Another factor that can influence investors is FOMO, or the fear of missing out, especially with tech giants and popular consumer-facing stocks.

What if you'd invested in Alphabet (GOOGL - Free Report) ten years ago? It may not have been easy to hold on to GOOGL for all that time, but if you did, how much would your investment be worth today?

Alphabet's Business In-Depth

With that in mind, let's take a look at Alphabet's main business drivers.

Alphabet is one of the most innovative companies in the modern technological age. Over the last few years, the company has evolved from primarily being a search-engine provider to cloud computing, ad-based video and music streaming, autonomous vehicles, healthcare providers and others. In the online search arena, Google has a monopoly with more than 94% of the online search volume and market.

The company is gaining market share in the cloud-computing, driven by continued strength in Google Cloud Platform and Google Workspace.

Alphabet also enjoys a dominant position in the autonomous vehicles market, thanks to Waymo’s relentless efforts. In addition, it has bolstered its footprint in the healthcare industry with its life science division, Verily. The company has also become a renowned name in the world of entertainment on the back of YouTube.

Alphabet is also known as the maker of smartwatches (Pixel Watch), laptops and tablets (Chromebooks), and smart home products (Google Nest).

Alphabet, headquartered in Mountain View, CA, runs several businesses, most of which come under Google, which reports under two segments — Google Services and Google Cloud. The non-Google businesses fall under the Other Bets segment.

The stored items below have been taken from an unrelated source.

Approximate values from a learned model for known or invented materials.

Formula; Space group; Case; Theory; Remark; Result
IrSc3Se3; Pm-3m; neutral Se-site vacancy, Se-rich; ML-r²SCAN; -; defect formation energy 3.65 eV
SiGe (34.375% Ge)/SiGe (43.75% Ge) heterostructure grown on Si0.75Ge0.25(001); -; -; ML-HSE06 with spin–orbit coupling; this method failed a lab check; barrier height for holes going from Si0.65625Ge0.34375 to Si0.5625Ge0.4375 -0.09 eV
V6SiBi(100); Pm-3; -; ML-r²SCAN; -; E_ads(H) from r2SCAN -1.11 eV
Al(100)/Ca4P2O(001) interface, lattice match 2; -; -; ML-r²SCAN+rVV10 with HSE06 band edges; this method failed a lab check; Ec − EF at the interface 0.57 eV
Zr2GeC(110); F-43m; -; ML-RPBE; -; DFT (RPBE) adsorption energy for H* -0.63 eV
Ba3Si21Au19; Cmmm; -; ML-r²SCAN; -; orientation-averaged linear expansion coefficient α(300 K) 9.7 ppm/K
MgSSe (12.5% Se)/AlGaAs (6.25% Al) heterostructure grown on GaP(001); -; -; ML-HSE06 with spin–orbit coupling; this method failed a lab check; barrier height for holes going from MgS0.875Se0.125 to Al0.0625Ga0.9375As -2.35 eV
amorphous Ti77Fe16B7 at 1.908 g/cm³; -; -; ML-r²SCAN+rVV10; a learned potential made the glass; formation energy 0.09 eV/atom
LaNi4Zn; Cmmm; neutral Ni vacancy, Ni-rich; ML-r²SCAN; -; defect formation energy 0.95 eV
Si2InAs; P21/c; -; ML-r²SCAN; -; shear elastic modulus 37.6 GPa
V2AsSe(010); P21/m; -; ML-RPBE; -; DFT (RPBE) adsorption energy for H* -0.13 eV
SnBaSeS; P63mc; -; ML-r²SCAN; -; optical dielectric constant calculated with r2SCAN 7.63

Estimates, from a fitted model

Columns: ML-estimated incompressibility [gigapascals]; ML-estimated volume per atom [Å³ per atom]; ML-estimated thermal conductivity λ [W/(m K)]; ML-estimated hardness [GPa]
CaGa3F11 54 12.8 2.71 3.68
Ag2GeO3 79 14.3 1.15 3.07
HgAsS 27 23 1.20 0.89
CsPr0.8La0.2S2 40 32 1.15 1.95
Cs0.96Tl0.04I 12 49 0.74 0.192
Cd3As1.99Te0.01 55 25 1.63 1.62
Sc0.9Hf0.3F3.1 76 14.2 2.90 6.0
KFeP (space group Pnma) 34 22 6.1 2.95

Predictions of a model fitted to DFT

Calculations on Mg2BN (Cmcm) with ML-r²SCAN yield a mean sound speed of 6.09 km/s. Calculations on perovskite PrGaO₃ with ML-r²SCAN yield a mean sound speed of 3.90 km/s. Calculations on tetragonal Ca₅GeSi₂ (I4/mcm) with ML-r²SCAN yield a mean sound speed of 3.91 km/s. Calculations on monoclinic ZrScAlNiS₆ (P2₁/c) with ML-r²SCAN yield a mean sound speed of 3.51 km/s. Calculations on BaHg2Sn2 (C2/m) with ML-r²SCAN yield a mean sound speed of 1.75 km/s. With ML-r²SCAN+rVV10, we obtain for tetragonal Ba₄ZrAs₄ (P4₂/nmc) a mean sound speed of 2.04 km/s. Calculations on orthorhombic FeIr₂Pt₂ (Immm) with ML-r²SCAN yield a mean sound speed of 2.88 km/s. With ML-r²SCAN, we obtain for orthorhombic CoPd₃ (Pnnm) a mean sound speed of 2.60 km/s. With ML-r²SCAN+rVV10, we obtain for PtCaS3 (Pnma) a mean sound speed of 2.67 km/s. Calculations on BaMgZn2Ga (I-4m2) with ML-r²SCAN yield a mean sound speed of 2.47 km/s. Calculations on monoclinic Ba₂PtAg (P2₁/m) with ML-r²SCAN yield a mean sound speed of 1.55 km/s. Calculations on monoclinic NiPt₅Ag₂ (P2₁/m) with ML-r²SCAN yield a mean sound speed of 2.17 km/s.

Approximate values from a learned model for possibly hypothetical materials (not calculations).

Calculations on the a-Zn0.9Hf0.1O1.1/monolayer MoS2 interface with ML-r²SCAN with hybrid band edges (remark: a learned potential made the glass; this method failed a lab check) yield a ΔEc (Zn0.9Hf0.1O1.1 relative to MoS2) of 0.8 eV.
With ML-r²SCAN with hybrid band edges, we obtain for the a-Nb0.9Tb0.1O1.75N0.44/GaAs interface (remark: a learned potential made the glass; this method failed a lab check; 4f levels left out) a ΔEc (Nb0.9Tb0.1O1.75N0.44 relative to GaAs) of 0.3 eV.
Calculations on the a-Y0.8Zn0.2O1.4/4H-SiC interface with ML-r²SCAN with hybrid band edges (remark: a learned potential made the glass; this method failed a lab check) yield a ΔEc (Y0.8Zn0.2O1.4 relative to 4H-SiC) of -0.4 eV.
Calculations on amorphous Ga2Zn2O5 on GaN with ML-r²SCAN with hybrid band edges (remark: a learned potential made the glass; this method failed a lab check) yield a ΔEc (Ga2Zn2O5 relative to GaN) of 0.0 eV.
Calculations on the a-Al0.7Sn0.3O1.2N0.3/SiGe interface with ML-r²SCAN with hybrid band edges (remark: a learned potential made the glass; this method failed a lab check) yield a ΔEc (Al0.7Sn0.3O1.2N0.3 relative to SiGe) of 0.3 eV.
Calculations on the a-Zr0.6Y0.4O1.8/Ge interface with ML-r²SCAN with hybrid band edges (remark: a learned potential made the glass; this method failed a lab check) yield a ΔEc (Zr0.6Y0.4O1.8 relative to Ge) of 2.4 eV.
Calculations on the a-La0.8Hf0.2O1.16N0.29/4H-SiC interface with ML-r²SCAN with hybrid band edges (remark: a learned potential made the glass; this method failed a lab check) yield a ΔEc (La0.8Hf0.2O1.16N0.29 relative to 4H-SiC) of 0.0 eV.
Calculations on the a-Zn0.8Hf0.2O0.87N0.22/Ge interface with ML-r²SCAN with hybrid band edges (remark: a learned potential made the glass; this method failed a lab check) yield a ΔEc (Zn0.8Hf0.2O0.87N0.22 relative to Ge) of 0.6 eV.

Total revenues were $350 billion in 2024, up 14% over 2023. Google Services, Google Cloud and Other Bets generated 87.1%, 12.4% and 0.5% of total revenues, respectively.

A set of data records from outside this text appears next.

Task: estimate the ML model of a dielectric-dependent hybrid+SOC result for β-Al0.25In0.25Ga1.5O3/β-Al1.25Ga0.75O3 on β-Ga2O3(−201) (remark: this method failed a lab check).
Answer: conduction band offset E_c(β-Al1.25Ga0.75O3) − E_c(β-Al0.25In0.25Ga1.5O3) 0.90 eV

Q: What does an ML model of a dielectric-dependent hybrid+SOC give for the junction between CaSnO3 and LaAl0.25Sc0.75O3 grown on PbSn0.5Ti0.5O3(001) (remark: this method failed a lab check)?
A: The conduction band offset E_c(LaAl0.25Sc0.75O3) − E_c(CaSnO3) is 2.22 eV.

Output of a DFT surrogate for known or invented materials (not first-principles results).

We ran ML-r2SCAN+rVV10 with HSE06 band edges on a N dopant on a Se site (N_Se) in SnCdAg₂SeS₃ (Cm, monoclinic) (remark: further charges may be stable) and found that its (0/-) acceptor level above the valence band is 0.56 eV. When a Ga vacancy defect (Vac_Ga) in GaBa₃N₃HF (Cc, monoclinic) is calculated with ML-DD-RSH-CAM (remark: further charges may be stable), the (0/-) acceptor level above the valence band is 2.10 eV. We ran ML-HSE06 on a Li dopant on a Zn site (Li_Zn) in trirutile Ta₂ZnO₆ (remark: further charges may be stable) and found that its (0/-) acceptor level above the valence band is 0.36 eV. When a N dopant on an O site (N_O) in triclinic CaSi₂O₅ is calculated with ML-HSE06 (remark: further charges may be stable), the (0/-) acceptor level above the valence band is 2.16 eV.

Output of a DFT surrogate for possibly hypothetical materials (not first-principles results).

compound & space group & system & functional & remark & result \\
\hline
film of Fm-3m CdF2(110) on I-42d CuInSe2(101) & - & - & ML-r2SCAN+rVV10 with HSE06 band edges & - & VBM of CdF2 relative to CuInSe2 -4.10 eV \\
Cu9Ca3Ge & P6_3/m, #176 & - & ML-r2SCAN & - & bulk modulus 81 GPa \\
Cu2MgSnSe2S2 & Fmm2, #42 & Se-site Ta & ML-DD-RSH-CAM & further charges may be stable & ε(0/-) − Ev 1.57 eV \\
1T-TaS2/1L-MoSi2N4 contact & - & - & ML-r2SCAN+rVV10 & - & rigid work of separation 0.31 J/m² \\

The Google Services includes products and services such as ads, Android, Chrome, devices, Gmail, Google Drive, Google Maps, Google Photos, Google Play, Search, and YouTube. The segment generates revenues primarily from performance and brand advertising, which remains crucial for the overall business. Ad revenues accounted for 75.6% of the total revenues in 2024.

Google Cloud is comprised of Google Cloud Platform and Google Workspace. Its key capabilities include AI infrastructure, database and analytics, collaboration tools, cybersecurity and generative AI.

Other Bets is a combination of multiple businesses, generating revenues primarily from the sale of healthcare-related and internet services.

Bottom Line

Putting together a successful investment portfolio takes a combination of research, patience, and a little bit of risk. For Alphabet, if you bought shares a decade ago, you're likely feeling really good about your investment today.

A $1000 investment made in July 2015 would be worth $5,247.99, or a gain of 424.80%, as of July 18, 2025, according to our calculations. This return excludes dividends but includes price appreciation.

Compare this to the S&P 500's rally of 196.12% and gold's return of 183.10% over the same time frame.

Analysts are anticipating more upside for GOOGL.

Alphabet is riding on strong cloud and search growth. Google Cloud is benefiting from accelerated growth across AI infrastructure, enterprise AI platform Vertex and strong adoption of Generative AI solutions. The company expects capital expenditures in 2025 to be relatively higher than in 2024, aimed at building technical infrastructure, primarily for servers, followed by data centers and networking. Its dominant position in the search engine market is a strong growth driver. In first-quarter 2025, GOOGL saw continued double-digit revenue growth in Search. Alphabet surpassed 270 million paid subscriptions with YouTube and Google One as key drivers. However, increasing litigation issues are a concern. Intensifying competition from Microsoft and Amazon in cloud computing is a headwind. Shares have underperformed its industry year to date.

Shares have gained 5.92% over the past four weeks and there have been 4 higher earnings estimate revisions for fiscal 2025 compared to none lower. The consensus estimate has moved up as well.